Migrating to PiNN 1.x (TF2)

Since version 1.x, PiNN switched to TensorFlow 2 as a backend, this introduces changes to the API. This document provides information for the changes and guides for migration.

New features

CLI: PiNN 1.x introduces a new entry point pinn as the command line interface. The trainer module will be replaced with the pinn train sub-command. The CLI also exposes utilities like dataset conversion for easier usage.

Parameter file: in PiNN 1.0 the parameter file will serve as a comprehensive input for PiNN models, the structure of the parameter file is changed, see the documentation for more information.

Extended Kalman filter: an experimental extended Kalman filter (EKF) optimizer is implemented.

Notes for developers

Documentation is now built with mkdocs.
Documentation is moved to Github pages.
Continuous integration is moved to Github Actions.
The Docker Hub repo is now teoroo/pinn.

Datasets: dataset loaders should be most compatible with PiNN 0.x. With the TF2 update, dataset may be inspected interactively with eager execution. Splitting option is simplified (see below), and splitting of load_tfrecord becomes possible.

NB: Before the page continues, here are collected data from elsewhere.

First-principles data

- CdH12TeO9 in R3: evGW0@r2SCAN computed band gap 6.9 eV
- InAl5P2As4 in #156: DD-RSH-CAM computed band gap 1.4 eV
- CdHfSiO5 in #15: TASK computed band gap 4.7 eV
- BaScTi2O6 in P4/mmm: TASK computed band gap 0.0 eV
- Pd3Se2 in #63, cell parameters taken from Ni3Se2: PBEsol computed band gap 0.0 eV
- Sr2AgZn2Sb3 in #194, pressurized to 0.5 GPa: PBEsol+D3(BJ) computed band gap 0.0 eV
- Ba3Mg3In2Ga in P-62m, +2% biaxial strain in the (11-20) plane: HSE06 computed band gap 0.0 eV
- L10 CoPt in #123, +3.38% [100]/[001] shear strain: LDA computed band gap 0.0 eV [expt.: unstrained CoPt (phase not stated): band gap = 0 eV (metallic, no gap)]
- CuRuAl12 in #148: PBEsol computed band gap 0.0 eV
- W2S3 in #11, -0.5% (001) biaxial strain: r2SCAN computed band gap 0.0 eV
- Ti3MoCo2Si3 in Amm2, +2% biaxial strain in the (001) plane: PBEsol computed band gap 0.0 eV
- Sc2Te in P-3m1, on the lattice of Sc2Se: vdW-DF3-opt1 computed band gap 0.0 eV
- CeNiGe in #194: r2SCAN (remark: doubtful: the gap is so narrow that the bands may be crossed or inverted) computed band gap 0.1 eV
- Li2PtH6 in #225, +2% uniaxial deformation along [110]: r2SCAN computed band gap 3.2 eV
- CrGa in Fd-3m: WC computed band gap 0.0 eV
- TiMnPtAl in #216: HSE06 computed band gap 1.1 eV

OFR2 predicts that cubic Nb6IrNi (Pm-3, #200) has a near-Fermi-level density of states (DOS, window half-width ≈ 0.2 eV) of 0.789 states/eV per atom.

hybrid DFT (HSE06) gives orthorhombic Zr3HfCN3 (Amm2, #38) (cell parameters taken from Zr3NbCN3) (remark: doubtful: the k-mesh, or the interpolation on it, may be too coarse) a near-Fermi-level density of states (DOS, window half-width ≈ 0.2 eV) of 0.240 states/eV per atom.

hybrid DFT (HSE06) gives monoclinic Ba2N2F (C2/c, #15) (remark: doubtful: a missing or small moment may come from starting with too little spin, or none) a near-Fermi-level density of states (DOS, window half-width ≈ 0.2 eV) of 0.137 states/eV per atom.

DFT (PBEsol) gives orthorhombic TiRh5 (Cmmm, #65) (uniaxial strain ∥ [001]: -2%) a near-Fermi-level density of states (DOS, window half-width ≈ 0.2 eV) of 1.070 states/eV per atom, an E_strained − E_unstrained of 4.887 meV per atom and a stress along the uniaxial loading direction (positive for tension) of -5.681 GPa.

r2SCAN+D3(BJ)-ATM+SOC predicts that orthorhombic Ti2W2C3 (Imm2, #44) has a near-Fermi-level density of states (DOS, window half-width ≈ 0.2 eV) of 0.370 states/eV per atom.

DFT (PBEsol) predicts that trigonal Hf3GeSn2 (P3m1, #156) (cell parameters taken from Pb3GeSn2) (remark: doubtful: a control may not isolate what it is meant to, or may not be quite as described) has a near-Fermi-level density of states (DOS, window half-width ≈ 0.2 eV) of 1.117 states/eV per atom.

optB88-vdW gives tetragonal Cd4Cu (I4/mmm, #139) a near-Fermi-level density of states (DOS, window half-width ≈ 0.2 eV) of 0.350 states/eV per atom.

WC predicts that AgYAl4 (Immm) has a near-Fermi-level density of states (DOS, window half-width ≈ 0.2 eV) of 0.404 states/eV per atom.

hybrid DFT (HSE06) predicts that orthorhombic InGa2Si (Pmmm, #47) (cell parameters taken from InGa2Al) (remark: doubtful: the k-mesh, or the interpolation on it, may be too coarse) has a near-Fermi-level density of states (DOS, window half-width ≈ 0.2 eV) of 0.408 states/eV per atom and a Fermi-surface average of vF of 9.458 10⁵ m/s.

DFT (r2SCAN) predicts that orthorhombic ordered Sr0.5Ca0.5Ag (Amm2, #38) has a near-Fermi-level density of states (DOS, window half-width ≈ 0.2 eV) of 0.582 states/eV per atom, a Fermi-surface average of vF of 5.449 10⁵ m/s, a free-carrier plasma energy averaged over all directions of 4.554 eV and a direction-averaged resistivity scaling figure of merit (ρ0λ) of 15.60 10⁻¹⁶ Ω m².

revTPSS gives orthorhombic chromium tetraboride (Immm, #71) (uniaxial strain ∥ [100]: +0.8%) a near-Fermi-level density of states (DOS, window half-width ≈ 0.2 eV) of 0.116 states/eV per atom.

rev-vdW-DF2 predicts that tetragonal PtRhB2 (I-4m2, #119) has a near-Fermi-level density of states (DOS, window half-width ≈ 0.2 eV) of 0.497 states/eV per atom and a Fermi-surface average of vF of 4.628 10⁵ m/s.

1. LiPd, (11-20)-cut slab, about 10 Å thick, with Zn for the outermost Li: PBEsol work function 4.4 eV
Computed values

Ga2Ge2O7 in P21/c / a search for surface states (r2SCAN) / computed surface band gap: 2.94 eV
copper aluminum telluride in Pmc21 / a search for surface states (r2SCAN+rVV10) / computed surface band gap: 1.24 eV
Mg2Al2GeTe3 in P21, face: (1 0 0) / a search for surface states (r2SCAN) / computed surface band gap: 1.26 eV
beta-strontium orthosilicate in P21/c, face: (1 0 0) / a search for surface states (r2SCAN) / computed surface band gap: 4.02 eV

First-principles data

Within SevenNet-l3i5 (machine-learned potential), Ca2CdPBi (Cmc21, #36) (-1.5% uniaxial strain along [100]) (remark: doubtful: it relaxed to a cell whose proportions differ from the given one's by over 8%) is found to have a strain energy of 0.834 meV/atom and a σ_uniaxial (tensile > 0) of -0.648 GPa.
Within HSE06, LaYO3 (P-6m2, #187) (-1.6% biaxial strain in the (0001) plane) is found to have an effective mass of electrons of 0.52 m0.
Within r²SCAN, ZrTaGeSn (P3m1, #156) is found to have a ΔH_f of -0.28 eV/atom.
BaSeP2O8 (C2/m) (-1.5% biaxial strain in the (001) plane) was studied in HSE06, where its cell parameter a equals 8.041 Å, its lattice parameter b equals 5.149 Å, its c-axis lattice parameter equals 7.976 Å, its theoretical density equals 4.102 g/cm3, its average nearest-neighbor distance equals 1.665 Å and its d_min(P–first shell) equals 1.506 Å.
In2CaF4 (I4/mmm, #139) was studied in evGW0@r2SCAN, where its computed smallest direct gap equals 3.590 eV and its median optical transition energy E_med equals 4.962 eV.
trirutile FeTa2O6 was studied in MACE-MPA-0 (machine-learned potential), where its volume per atom equals 12.1 A^3/atom. Measurements on it find a volume of 11.52 Å³/atom (diffraction).
Within PBEsol, Pb4Sn2Se3Te3 (Cm, #8) (at 1.5 GPa) is found to have a cell parameter a of 14.46 Å, a lattice parameter b of 4.363 Å, a c-axis lattice parameter of 12.31 Å, a theoretical density of 7.980 g/cm3, an average nearest-neighbor distance of 3.021 Å and an average distance from the Sn site to its 6 nearest neighbors of 3.027 Å.
Within MACE-MPA-0 (machine-learned potential), CoRhNi4Al8 (P2/m, #10) is found to have a ΔH_f of -0.66 eV/atom.
Within MACE-MPA-0 (machine-learned potential), BaIrRhO6 (P-31m, #162) is found to have a v_t (polycrystal) of 2.061 km/s and a Debye temperature derived from elastic moduli of 275.2 K.
Within SevenNet-l3i5+D3(BJ) (machine-learned potential), SbICl6 (P-421m, #113) is found to have a bulk modulus of 7 GPa.
Cu2MoTe4 (I-42m, #121) was studied in rVV10+U, where its computed smallest direct gap equals 0.509 eV.
Within PET-OMat-S (machine-learned potential), Co4PtAl3 (P4mm) is found to have a volume per atom of 12.7 A^3/atom.
Within N12, YBiCu2Te4 (P2/m, #10) is found to have a computed band-gap energy of 0.94 eV.
Within vdW-DF-cx, Nb3HfO8 (Pmmm) (+2% uniaxial strain along [100], other dimensions held) is found to have a computed band-gap energy of 0.00 eV.
HfVO4 (C2/m, #12) (+2.4% biaxial strain in the (001) plane) was studied in r²SCAN, where its highest spin moment of any atom equals 1.022 Bohr magnetons, its strain energy equals 13.58 meV/atom and its average in-plane stress (tensile positive) equals 7.051 GPa.
Within WC, L21 NbCo2Al is found to have an average DOS within approximately ±0.2 eV of the Fermi level of 0.318 states/eV per atom, a Fermi-surface average of v_F of 3.331 10⁵ m/s, a spin polarization P close to the Fermi level of 67.75 % and a highest spin moment of any atom of 0.989 Bohr magnetons. When it is measured, the ordered moment is 0.67 μB (for Co).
Compound & Symmetry & Method & V/N [Å³ per atom] & expt. \\
\hline
VSb4O12 & P1 & r2SCAN+U & 12.0 & - \\
LaGaTe2 & P21/m & r2SCAN+rVV10 & 29.4 & - \\
LaHg3 & P63/mmc & r2SCAN meta-GGA & 25.9 & - \\
Sb8Se3 & R-3m & r2SCAN+rVV10 & 29.3 & - \\
sulvanite (Cu3VS4) & - & r2SCANh & 19.6 & volume 19.59 Å³/atom (diffraction) \\
SrCo3O6 & Cmcm & r2SCAN meta-GGA & 11.8 & - \\
Mn3(AsO4)2 & P21/c & r2SCAN+U & 13.2 & volume 13.01 Å³/atom (293 K, diffraction) \\
Ca2As3 & P2/c & r2SCAN meta-GGA & 24.1 & - \\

Networks: following the guideline of TF2, networks in PiNN 1.x are new Keras models and layers becomes Keras layers. This means the PiNN networks can be used to perform some simple prediction tasks. Note that PiNN models are still implemented as TensorFlow estimators since they provide a better control over the training and prediction behavior. Like the design of PiNN 0.x, the models interpret the predictions of PiNN networks as physical quantities and interface them to atomic simulation packages.

Models: new helper function export_mode and class MetricsCollector are implemented to simplify the implementation of models, see the source of dipole model for an example.

Breaking changes

Models trained in PiNN 0.x will not be usable in PiNN 1.x.
Model parameters need to be adapted to the new parameter format.
For dataset loaders load_*:
- the split argument is renamed to splits;
- splitting is disabled by default;
- nested splits like {'train':1, 'test':[1,2,3]} is not supported anymore.
format_dict is renamed as ds_spec to be consistent with TensorFlow.